The billion-dollar-plus Research Vessel Nuyina is only a hull at the Romanian shipyard where it is being built and is not due to reach its home port of Hobart until 2020, with trips to Antarctic waters beginning thereafter.
Enough water to fill 50 Olympic swimming pools was pumped into the dock to float RV Nuyina, which will weigh 16,000 tonnes and rise to 10 decks when complete.
"The team have put in a tremendous effort to meet the deadline for the floating of the Nuyina and I commend them for their hard work and dedication," Mark Irwin said on behalf of the building and maintenance contractor, Serco Australia, on Monday.
The new ship will be more than one-and-a-half times longer than Australia's existing icebreaker, Aurora Australis, and about three times heavier.
"We have worked with scientists and specialists in the Australian Antarctic Division to consider what the future for scientific research in the Southern Ocean will look like, and how this vessel can best meet the research and operational needs required over its 30-year lifetime," Mr Irwin said.

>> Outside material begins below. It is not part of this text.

"PBEsol": 1.74, "RPBE": 1.62}}, "segregation_energy_eV_negative_if_bound": {"r²SCAN": -3.92, "PBEsol": -3.84, "RPBE": -3.56}, "easiest_top_over_the_lowest_state_in_the_perfect_crystal_eV": {"r²SCAN": -3.0, "PBEsol": -2.88, "RPBE": -2.73}, "easiest_direction_less_the_perfect_crystal_eV": {"r²SCAN": 0.54, "PBEsol": 0.63, "RPBE": 0.54}, "agreement": "The methods agree on the sign. In r²SCAN, PBEsol and RPBE the migration barrier is higher along the boundary. They span 0.09 eV, or 14% of the largest.", "with_the_segregation_energy_counted": {"about": "That difference plus the segregation energy is the change in the activation energy of the flux that this defect carries, while it's dilute and in equilibrium with the perfect crystal. A strongly bound one soon fills its sites, and then gains less. Another defect may carry more.", "easiest_direction_less_the_perfect_crystal_eV": {"r²SCAN": -3.37, "PBEsol": -3.21, "RPBE": -3.02}, "agreement": "The methods agree on the sign. In r²SCAN, PBEsol and RPBE that flux has a lower activation energy along the boundary. They span 0.35 eV, or 10% of the largest."}, "log10_rates": {"about": "The common logarithm of (kT/h) exp(−E/kT), per second, with that migration barrier as E. The prefactor is assumed, and entropies and correlation are left out, so it may be off by a few powers of ten. It's for a defect that is already there.", "at_100_C": {"easiest direction": {"r²SCAN": 0.5, "PBEsol": -0.1, "RPBE": 1.7, "spread": 1.8}, "perfect crystal": {"r²SCAN": 7.9, "PBEsol": 8.4, "RPBE": 9.0, "spread": 1.1}}, "at_400_C": {"easiest direction": {"r²SCAN": 6.3, "PBEsol": 6.0, "RPBE": 6.9, "spread": 0.9}, "perfect crystal": {"r²SCAN": 10.4, "PBEsol": 10.7, "RPBE": 11.0, "spread": 0.6}}}}, "structures": {"of": "the Al interstitial, at the boundary, relaxed in r²SCAN", "cell_A": [[5.7275, 6.4036, 0.0], [-5.7275, 6.4036, 0.0], [0.0, 0.0, 28.8485]], "boundary_at_z_A": 14.42, "symbols": "Ni Ni Ni Ni Ni Ni Ni Ni Ni Ni Ni Ni Al Al Al Al Al Al Al Al Al Al Al Al Ni Ni Ni Ni Ni Ni Ni Ni Ni Ni Ni Ni Ni Ni Ni Ni Ni Ni Ni Ni Ni Ni Ni Ni Ni Ni Ni Ni Ni Ni Ni Ni Ni Ni Ni Ni Ni Ni Ni Ni Ni Ni Ni Ni Ni Ni Ni Ni Ni Ni Ni Ni Ni Ni Ni Ni Ni Ni Ni Ni Ni Ni Ni Ni Ni Ni Ni Ni Ni Ni Ni Ni Ni Ni Ni Ni Al Al Al Al Al Al Al Al Al Al Al Al Al Al Al Al Al Al Al Al Al Al Al Al Al Al Al Al Al Al Al Al Al Al Al Al Al Al Al Al Al Al Al Al Al Al Al Al Al Al Al Al Al Al Al Al Al Al Al Al Al Al Al Al Al Al Al Al Al Al Al Al Al Al Al Al Al", "lowest_form_A": [[-0.72, 12.58, 1.6], [-2.15, 10.45, 27.23], [-2.15, 6.72, 28.5], [2.15, 6.18, 1.6], [0.72, 4.04, 27.23], [0.72, 0.32, 28.5], [2.15, 12.58, 1.6], [0.72, 10.45, 27.23], [0.72, 6.72, 28.5], [5.01, 12.58, 1.6], [3.58, 10.45, 27.23], [3.58, 6.72, 28.5], [-2.15, 10.8, 0.75], [-2.15, 8.12, 1.89], [-0.72, 8.63, 28.1], [0.72, 4.4, 0.75], [0.72, 1.72, 1.89], [2.15, 2.23, 28.1], [0.72, 10.8, 0.75], [0.72, 8.12, 1.89], [2.15, 8.63, 28.1], [3.58, 10.8, 0.75], [3.58, 8.12, 1.89], [5.01, 8.63, 28.1], [-0.72, 10.03, 2.63], [-0.72, 7.54, 3.92], [-0.72, 11.33, 5.26], [-0.72, 8.78, 6.47], [-0.72, 12.65, 7.78], [-0.72, 10.11, 9.09], [-0.72, 7.56, 10.34], [-0.72, 11.36, 11.7], [-0.72, 8.76, 12.79], [-0.72, 12.64, 14.16], [-2.05, 5.96, 15.97], [-2.01, 9.13, 17.35], [-2.19, 11.66, 18.44], [-2.07, 7.82, 19.74], [-2.19, 10.42, 21.01], [-2.12, 6.54, 22.25], [-2.17, 9.1, 23.54], [-2.16, 11.69, 24.81], [-2.15, 7.9, 26.11], [2.15, 3.62, 2.63], [2.15, 1.14, 3.92], [2.15, 4.92, 5.26], [2.15, 2.37, 6.47], [2.16, 6.25, 7.79], [2.15, 3.73, 9.09], [2.08, 1.19, 10.3], [2.2, 4.97, 11.69], [2.13, 2.45, 12.94], [2.19, 6.3, 14.01], [0.97, 0.03, 16.12], [1.0, 2.48, 17.13], [0.65, 5.03, 18.34], [0.77, 1.33, 19.65], [0.68, 3.92, 20.92], [0.74, 0.11, 22.26], [0.7, 2.67, 23.52], [0.7, 5.3, 24.81], [0.71, 1.48, 26.11], [2.15, 10.03, 2.63], [2.14, 7.54, 3.91], [2.14, 11.33, 5.26], [2.14, 8.78, 6.47], [2.13, 12.66, 7.79], [2.14, 10.13, 9.09], [2.21, 7.59, 10.3], [2.09, 11.38, 11.69], [2.16, 8.86, 12.95], [2.09, 12.7, 14.01], [-0.72, 9.18, 15.16], [0.57, 9.13, 17.35], [0.75, 11.66, 18.44], [0.63, 7.82, 19.74], [0.75, 10.42, 21.01], [0.69, 6.54, 22.25], [0.73, 9.1, 23.54], [0.73, 11.69, 24.81], [0.72, 7.9, 26.11], [5.01, 10.03, 2.63], [5.01, 7.54, 3.92], [5.01, 11.33, 5.26], [5.01, 8.79, 6.46], [5.01, 12.66, 7.8], [5.01, 10.13, 9.07], [5.01, 7.62, 10.34], [5.01, 11.44, 11.69], [5.01, 9.01, 12.86], [6.34, 12.36, 15.97], [3.31, 6.43, 16.12], [3.29, 8.89, 17.13], [3.64, 11.43, 18.34], [3.52, 7.73, 19.65], [3.61, 10.33, 20.92], [3.55, 6.51, 22.26], [3.59, 9.07, 23.52], [3.59, 11.7, 24.81], [3.58, 7.89, 26.11], [-2.15, 11.96, 3.38], [-2.15, 9.42, 4.57], [-2.15, 6.87, 5.86], [-2.14, 10.71, 7.16], [-2.15, 8.18, 8.42], [-2.13, 12.04, 9.72], [-2.16, 9.48, 10.99], [-2.24, 6.94, 12.15], [-2.12, 10.69, 13.7], [-2.81, 8.18, 15.33], [-0.72, 11.14, 16.45], [-0.72, 7.08, 17.69], [-0.72, 9.81, 19.2], [-0.72, 12.3, 20.34], [-0.72, 8.49, 21.66], [-0.72, 11.03, 22.9], [-0.72, 7.21, 24.19], [-0.72, 9.77, 25.41], [-0.72, 12.36, 26.74], [0.72, 5.56, 3.38], [0.72, 3.02, 4.57], [0.71, 0.47, 5.86], [0.72, 4.32, 7.16], [0.7, 1.8, 8.39], [0.73, 5.64, 9.72], [0.72, 3.12, 10.99], [0.66, 0.55, 12.24], [0.74, 4.44, 13.66], [0.54, 1.88, 14.73], [2.24, 4.36, 16.38], [2.35, 0.66, 17.86], [2.17, 3.28, 19.1], [2.08, 5.86, 20.34], [2.15, 2.04, 21.61], [2.11, 4.62, 22.89], [2.15, 0.79, 24.18], [2.13, 3.36, 25.41], [2.14, 5.96, 26.74], [0.72, 11.96, 3.38], [0.71, 9.42, 4.57], [0.72, 6.87, 5.86], [0.71, 10.71, 7.16], [0.72, 8.18, 8.42], [0.7, 12.04, 9.72], [0.73, 9.48, 10.99], [0.81, 6.94, 12.14], [0.68, 10.69, 13.7], [1.37, 8.18, 15.33], [2.04, 10.76, 16.38], [1.94, 7.06, 17.86], [2.12, 9.69, 19.1], [2.21, 12.26, 20.34], [2.14, 8.44, 21.61], [2.18, 11.02, 22.89], [2.14, 7.19, 24.18], [2.16, 9.77, 25.41], [2.15, 12.36, 26.74], [3.58, 11.96, 3.38], [3.58, 9.43, 4.57], [3.58, 6.87, 5.86], [3.57, 10.72, 7.16], [3.59, 8.2, 8.39], [3.56, 12.04, 9.72], [3.56, 9.53, 10.99], [3.63, 6.95, 12.24], [3.55, 10.85, 13.67], [3.75, 8.29, 14.73], [5.01, 10.42, 16.36], [5.01, 7.18, 17.67], [5.01, 9.56, 19.0], [5.01, 12.24, 20.29], [5.01, 8.4, 21.59], [5.01, 11.01, 22.87], [5.01, 7.18, 24.17], [5.01, 9.76, 25.4], [5.01, 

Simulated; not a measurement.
{"formula": "K2IrCuH6", "space_group": "P-3m1", "property": "relaxed structure and formation energy", "method": {"name": "r²SCAN", "program": "dft", "known_error": "On compounds other than oxides and halides in our tests, it missed measured formation enthalpies by 0.06 eV per atom and volumes by 1.6% on average. Its competing phases and elements may have used any of our builds. Put on one zero, their energies agreed within 0.13 meV per atom in nine of ten, but about one magnetic run in fifty ended in another state."}, "notes": ["A learned potential took the relaxation's first steps, and DFT finished it. No distortion of lower symmetry was looked for, except any that an order of spins or orbitals brings, so the crystal may be unstable against one.", "The values with spin–orbit coupling rest on a further run, with no atom moved. All the others leave it out.", "The hull is built from a list of measured and predicted phases of these elements, in the same method. Most of those were relaxed by a learned potential and then loosely by DFT, which in a few left the potential's cell as it was.", "In our tests the cohesive energies of 22 transition metals missed by 0.4 eV per atom on average, and a compound carries its elements' errors in proportion.", "The formation energy leaves out zero-point energy, which matters with so much hydrogen.", "The formation energy is relative to bcc K, fcc Ir, fcc Cu and H₂ molecules.", "Our list of phases has no other structure of this formula, so none was compared.", "The gap in r²SCAN is typically 20 to 30% too narrow, by our tests."], "values": {"formation_energy_eV_per_atom": -0.354, "energy_above_hull_meV_per_atom": 22, "cohesive_energy_eV_per_atom": 3.03, "band_gap_eV": 2.03, "gap_is_direct": true, "least_direct_gap_eV": 2.03, "density_g_per_cm3": 4.09, "volume_Å3_per_atom": 13.81, "magnetic_order": "none", "formation_energy_with_spin_orbit_eV_per_atom": -0.352, "band_gap_with_spin_orbit_eV": 1.96, "least_direct_gap_with_spin_orbit_eV": 2.03, "dimensions_of_bonding": 3, "is_polar": false, "nearest_neighbours_Å": {"Ir–H": 1.69, "Cu–H": 1.99, "K–H": 2.86}, "neighbours": {"K": "12 H (6 at 2.86, 3 at 2.91 and 3 at 3.37 Å) [distorted KH₁₂ anticuboctahedron]", "Ir": "6 H at 1.69 Å and 2 Cu at 2.47 Å (Cu–Ir–Cu 180°) [IrH₆ octahedron]", "Cu": "6 H at 1.99 Å and 2 Ir at 2.47 Å (Ir–Cu–Ir 180°)", "H": "1 Ir at 1.69 Å, 1 Cu at 1.99 Å and 4 K (2 at 2.86, 1 at 2.91 and 1 at 3.37 Å)"}, "shortest_distances_of_other_pairs_Å": {"K–Ir": 3.48, "K–Cu": 3.53}, "lowest_mixture_of_other_formulas": [{"formula": "K2IrH7", "space_group": "Imm2", "share_of_atoms": 0.5, "formation_energy_eV_per_atom": -0.407, "structure_is_from": "our own calculations"}, {"formula": "K3Ir2H9", "space_group": "P6_3/mmc", "share_of_atoms": 0.233, "formation_energy_eV_per_atom": -0.403, "structure_is_from": "Alexandria"}, {"formula": "K3IrH6", "space_group": "Fm-3m", "share_of_atoms": 0.167, "formation_energy_eV_per_atom": -0.468, "structure_is_from": "OQMD"}, {"formula": "Cu", "share_of_atoms": 0.1}], "energy_above_that_mixture_meV_per_atom": 22}, "structure": {"cell": {"a": 5.679, "c": 4.946}, "sites": [["K", "2d", "1/3", "2/3", 0.2369], ["Ir", "1a", 0, 0, 0], ["Cu", "1b", 0, 0, 0.5], ["H", "6i", 0.1371, 0.8629, 0.7954]], "relaxed_in": "r²SCAN", "before_relaxation": {"source": "a calculated one from the Alexandria database", "space_group": "P-3m1", "cell": {"a": 5.748, "c": 5}, "sites": [["K", "2d", "1/3", "2/3", 0.2292], ["Ir", "1a", 0, 0, 0], ["Cu", "1b", 0, 0, 0.5], ["H", "6i", 0.1364, 0.8636, 0.7953]]}}, "notes_on_the_results": {"notes": ["Through its 6 H, Ir shares faces with 2 Cu. Through its 6 H, Cu shares faces with 2 Ir. That count leaves out K.", "The relaxed crystal is itself among the listed phases, one from Alexandria.", "No moments survive from a start with parallel spins.", "The band gap is direct, at L."]}, "run_times": {"relaxation_and_ground_state": ["The learned potential PET-MAD, first guess at the structure, which DFT may not use (10 atoms): 10 s on 4 vCPUs (Intel Xeon).", "r²SCAN single point, 3 runs (10 atoms): from 2 s (48 k-points) to 15 s (384 k-points) on 4 vCPUs, summing to 25 s.", "r²SCAN relaxation (10 atoms, 80 k-points, 6 steps): 14 s on 4 vCPUs (Intel Xeon).", "r²SCAN single point with band energies, 2 runs (10 atoms, 80 k-points): 12 s (bands at 36 k-points) and 15 s (bands at 74 k-points) on 4 vCPUs (Intel Xeon).", "r²SCAN+SOC single point with band energies (10 atoms, 48 k-points, bands at 9 k-points): 5 s on 4 vCPUs (AMD EPYC).", "Together these used 5.4 vCPU-minutes."]}}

"The result is a vessel that offers unrivalled scientific, logistics and icebreaking capabilities.
"The Nuyina will usher in a new era of Australian-Antarctic leadership and scientific endeavour."
More than 800 suggestions were received from schoolchildren across Australia on a name for the new icebreaker.
Nuyina was chosen, after the Tasmanian Aboriginal word for the Southern Lights.